Pension system switch would cost more
TO THE EDITORS:
Rep. Ryan Aument deserves credit for his desire to address the public employee pension issue. As a public worker who has consistently contributed 7.5 percent of my salary, paycheck after paycheck, I realize this is a pressing financial concern for the commonwealth.
Rep. Aument gets most of the facts right in his Jan. 20 op-ed column. Unfortunately, his suggestion to move new employees into a 401(k)-type defined-contribution system would make the state's pension debt worse. Alaska and West Virginia failed when they attempted a similar move.
Alaska passed legislation to close its teacher plan to new hires when the employer pension rate hit 16 percent in 2005. The law was passed to save taxpayer money, but the employer contribution rate in Alaska today is now 53.02 percent. Conversion to a 401(k)-type plan is no panacea because it does not allow the pension system to escape debts already incurred.
Whenever an existing defined-benefit pension plan is closed to new employees, the payroll base for the plan begins to erode until it eventually reaches zero. Since the fund must have cash on hand to pay for all benefits when the last person retires, the fund's investment practices must become more conservative each year, and that, in turn, causes the employer contribution rate to soar even higher.

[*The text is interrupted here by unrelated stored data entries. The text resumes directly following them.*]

Simulation summary

iron monoboride (FeB) [Cmcm]
functional: r²SCAN
magnetization M: 0.96 μB/atom
experiment: FeB (FeB type, Pnma): saturation moment per atom 0.56 μB (bulk magnetic measurements)

Be8Cd8Ge16AsP31 [P1], (1-10) surface
functional: r²SCAN
surface energy: 0.84 J/m^2

Ti2Ni3Si [P63/mmc]
functional: r²SCAN
bulk modulus B$_{0}$: 197 GPa

ordered Mg$_{0.5}$Zn$_{0.5}$SiSb$_{0.0625}$As$_{1.9375}$ [P1]
functional: r2SCANh
calculated electronic band gap: 1.89 eV

LuAP perovskite
functional: r²SCAN
self-trapped electron level depth: 1.84 eV
energy gain on self-trapping of an excess electron: 0.50 eV

MnPt$_{2}$Sc [P4/mmm]
functional: r²SCAN
largest site-resolved magnetic moment: 4.02 μ_B
J$_{s}$: 0.00 T
magnitude of the spin polarisation P at the Fermi energy: 0.00 %
energy of the lowest non-ferromagnetic order relative to the ferromagnetic state: -91 meV per magnetic atom

B$_{4}$Co$_{5}$Mg$_{2}$ [Fmmm]
functional: r²SCAN
bulk modulus B$_{0}$: 183 GPa

lead(IV) bromide (PbBr$_{4}$) [P2$_{1}$/c]
functional: r2SCAN+rVV10
E$_{f}$: -0.49 eV per atom

Al$_{22}$Mg$_{7}$O$_{40}$ [Cm]
functional: r²SCAN
volume: 9.4 Å3/atom

HfO$_{4}$Sr$_{2}$ [P4$_{2}$/ncm], Cu on the Hf site
functional: r2SCAN, against HSE06's band edges
donor energy level below the bottom of the conduction band: 4.68 eV
acceptor level above the VBM: 1.21 eV
deepest defect level measured from the nearest band edge: 2.63 eV

Co$_{6}$O$_{19}$Sr$_{7}$ [P2/c]
functional: r²SCAN
density: 5.55 g/cm³
decomposition energy (negative if stable): 10 meV/atom
cohesive energy (E$_{coh}$): 5.05 eV per atom

InNi$_{2}$Tb [Pmma]
functional: r2SCAN, from the Fermi surface
average unscreened plasma frequency: 3.99 eV

Y6GaSe5 [C2/m]
functional: r2SCAN+rVV10
volume: 24.1 Å3/atom

LiPb$_{3}$ [I4/mmm], (110) slab
functional: r²SCAN
work function Φ: 3.64 eV

La$_{8}$O$_{26}$PbSi$_{6}$Sr [P3], gap: HSE06, wavelength: 589, thickness: 500
functional: r2SCAN with independent particles and HSE06's gap, where absorption reaches 1 per μm
remark: by direct transitions alone, 0.13 eV above the indirect gap
threshold energy hν for an absorption coefficient of 1 per micron: 6.21 eV

Pt2Cu7 [Fmmm]
functional: RPBE
remark: +0.61 eV on another face
ΔE_O (RPBE): 1.278 eV

AuBaGe$_{3}$Sr [Fmmm], neutral Au monovacancy
functional: r2SCAN with the RPA's correction
RPA-corrected E$_{f}$(V_Au): 1.33 eV

B$_{2}$GeMo$_{5}$ [I4/mcm]
functional: the RPA on the rivals' mixture (on r2SCAN's orbitals)
E$_{RPA}$(compound) − E$_{RPA}$(competing phases): 14 meV/atom

Y2ReAl3 [P63/mmc]
functional: r²SCAN
Wulff shape elongation: 1.34
particle flatness (Wulff model): 1
fractional area of the dominant set of symmetry-equivalent faces on the Wulff polyhedron: 35 %
mean specific surface energy of the Wulff polyhedron: 1.58 J/m^2
formation energy of a 5 nm nanoparticle: -0.266 eV per atom
Wulff shape sphericity Ψ: 0.96

Al$_{3}$Er$_{2}$Os [P6$_{3}$/mmc]
functional: r²SCAN
density: 9.02 g/cm³
decomposition energy (negative if stable): -114 meV/atom
DOS at the Fermi level: 0.53 per eV per atom

PtTe$_{4}$Th$_{4}$ [P4/mcc]
functional: r²SCAN
density: 9.06 g/cm³
decomposition energy (negative if stable): 188 meV/atom
cohesive energy (E$_{coh}$): 5.46 eV per atom
DOS at the Fermi level: 0.73 per eV per atom

TlSb [P63mc]
functional: r2SCAN+rVV10
bulk modulus B$_{0}$: 38 GPa

Cd$_{4}$Sn$_{2}$Sr [P4$_{2}$/mnm]
functional: r²SCAN
E$_{f}$: -0.23 eV per atom

Ir$_{7}$Ni$_{3}$ [C2/m]
functional: r²SCAN
largest site-resolved magnetic moment: 0.84 μ_B
J$_{s}$: 0.43 T
magnitude of the spin polarisation P at the Fermi energy: 10 %
energy of the lowest non-ferromagnetic order relative to the ferromagnetic state: 25 meV per magnetic atom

Calculated properties

PBE run on AlB2-type MnB2 in P6/mmm, neutral B_i, 24-atom simulation cell finished: largest shift of a host atom = 0.404 Å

Simulation summary

| Crystal | Method | Remark | Calculated forbidden gap width of the dielectric [eV] |
|---|---|---|---|
| amorphous Al0.9Mg0.1O1.45 on 4H-SiC | dielectric-dependent PBE0 | a learned potential made the glass | 7.085 |
| amorphous Nb0.8Sn0.2O1.75N0.44 on 4H-SiC | dielectric-dependent PBE0 | a learned potential made the glass | 3.781 |
| Ba0.6Al0.4O1.2 on a GaN substrate | dielectric-dependent PBE0 | a learned potential made the glass | 5.360 |
| Ba0.9Al0.1O1.05 on a 3C-SiC substrate | dielectric-dependent PBE0 | a learned potential made the glass; this method failed its lab check | 4.111 |
| Si0.8Sc0.2O1.63N0.18 on a WSe2 monolayer substrate | dielectric-dependent PBE0 | a learned potential made the glass; this method failed its lab check | 7.415 |
| In0.6Al0.4O1.5 on a GaN substrate | dielectric-dependent PBE0 | a learned potential made the glass | 3.900 |
| amorphous Nb0.9Hf0.1O2.1N0.23 on InAs | dielectric-dependent PBE0 | a learned potential made the glass; this method failed its lab check | 4.478 |
| BeO0.61N0.26 on a WSe2 monolayer substrate | dielectric-dependent PBE0 | a learned potential made the glass; this method failed its lab check | 6.585 |
| amorphous La0.8Ti0.2O1.6 on 4H-SiC | dielectric-dependent PBE0 | a learned potential made the glass | 5.455 |
| amorphous Er1O0.91N0.39 on monolayer MoSe2 | dielectric-dependent PBE0 | a learned potential made the glass; this method failed its lab check; 4f levels left out | 3.453 |
| Ba2In2O5 on a 4H-SiC substrate | dielectric-dependent PBE0 | a learned potential made the glass | 3.793 |
| Y0.8Al0.2O1.5 on a SiGe substrate | dielectric-dependent PBE0 | a learned potential made the glass; this method failed its lab check | 6.095 |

{"formula": "LaYSbTe", "sg": "R3m", "case": "Bi substituting for Sb, 1 in 7", "xc": "DFT-r2SCAN", "energy of substitution [eV]": 0.60}
{"formula": "B4La2Rh5", "sg": "Fmmm", "case": "Pt incorporated on the Rh sublattice (Pt_Rh) (site 1 of 3), 1 in 15", "xc": "r²SCAN+rVV10", "electronic density of states near the Fermi level (within about 0.4 eV) [states/eV per atom]": 0.357}
{"formula": "Ca2CuPt3", "sg": "R-3m", "case": "neutral Ca-site vacancy (V_Ca), 24-atom cell, from the pure elements", "xc": "DFT-PBEsol", "formation energy [eV]": 2.41}
{"formula": "GaNiO6Sn2", "sg": "R3", "xc": "DFT-PBEsol", "ΔEf [eV atom⁻¹]": -1.44}
{"formula": "Ag2F5H2(100) surface", "sg": "Immm", "case": "7.1 Å film", "xc": "DFT-r2SCAN", "surface energy per unit area [J/m^2]": 0.35}
{"formula": "Ni3TiZn2(110) surface", "sg": "P4/mmm", "case": "3.8 Å film", "xc": "DFT-r2SCAN", "electronic density of states near the Fermi level (within about 0.2 eV) [states/eV per atom]": 0.743}
{"formula": "NiAs-type STi", "case": "Sc incorporated on the Ti sublattice (Sc_Ti), 1 in 18", "xc": "DFT-PBEsol", "electronic density of states near the Fermi level (within about 0.4 eV) [states/eV per atom]": 0.572}
{"formula": "PtRh2Ru(100) surface", "sg": "I-4m2", "case": "9.5 Å film", "xc": "vdW-DF-cx", "workfunction [eV]": 5.37}
{"formula": "V2Se", "sg": "P4/nmm", "xc": "HSE06+D3(BJ)", "remark": "doubtful: it includes the strain energy of another functional's geometry", "ΔEf [eV atom⁻¹]": -0.52}
{"formula": "CoRhZr2", "sg": "Cmcm", "xc": "BEEF-vdW", "calculated band-gap energy [eV]": 0.00}
{"formula": "Co3Ge2MoSi2", "sg": "P1", "xc": "WC", "electronic density of states near the Fermi level (within about 0.4 eV) [states/eV per atom]": 0.809}
{"formula": "BrK5O2Pd", "sg": "P4/mmm", "case": "neutral Pd-on-Br antisite defect (Pd_Br), 36-atom cell", "xc": "DFT-r2SCAN", "average outward movement of the atoms coordinating the defect site [angstrom]": -0.122, "greatest distance moved by any host atom [angstrom]": 0.160}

Simulation summary

When SnO2 (tetragonal, P42/mnm) is measured, the formation enthalpy is -580.7 kJ/mol (298 K). DFT-r2SCAN predicts that anatase-type SnO2 [I4_1/amd, #141] has a formation enthalpy of -1.81 eV atom⁻¹. PET-OMat-S (machine-learned potential) predicts that MoReS4 [P-6m2, #187] (remark: doubtful: it includes the strain energy of another functional's geometry) has a formation enthalpy of -0.58 eV atom⁻¹. DFT (LDA) gives Ni2AgAl [Fm-3m, #225] a formation enthalpy of -0.23 eV atom⁻¹. AM05 predicts that HfZrTiN3 [P3m1, #156] (remark: doubtful: it includes the strain energy of another functional's geometry) has a formation enthalpy of -2.05 eV atom⁻¹.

In 2010, teachers, nurses and law enforcement officers agreed to reduce pension benefits and raise the retirement age in order to save Pennsylvania taxpayers $33 billion over the next 30 years. Under the 2010 law, the employer cost for new and recently hired employees going forward (that's the cost to taxpayers split between the commonwealth and school districts for all new employees) is only 2.2 percent of salary.
Any alternative proposal would have to be lower than that 2.2 percent figure to justify any change to the present system, and that's highly unlikely.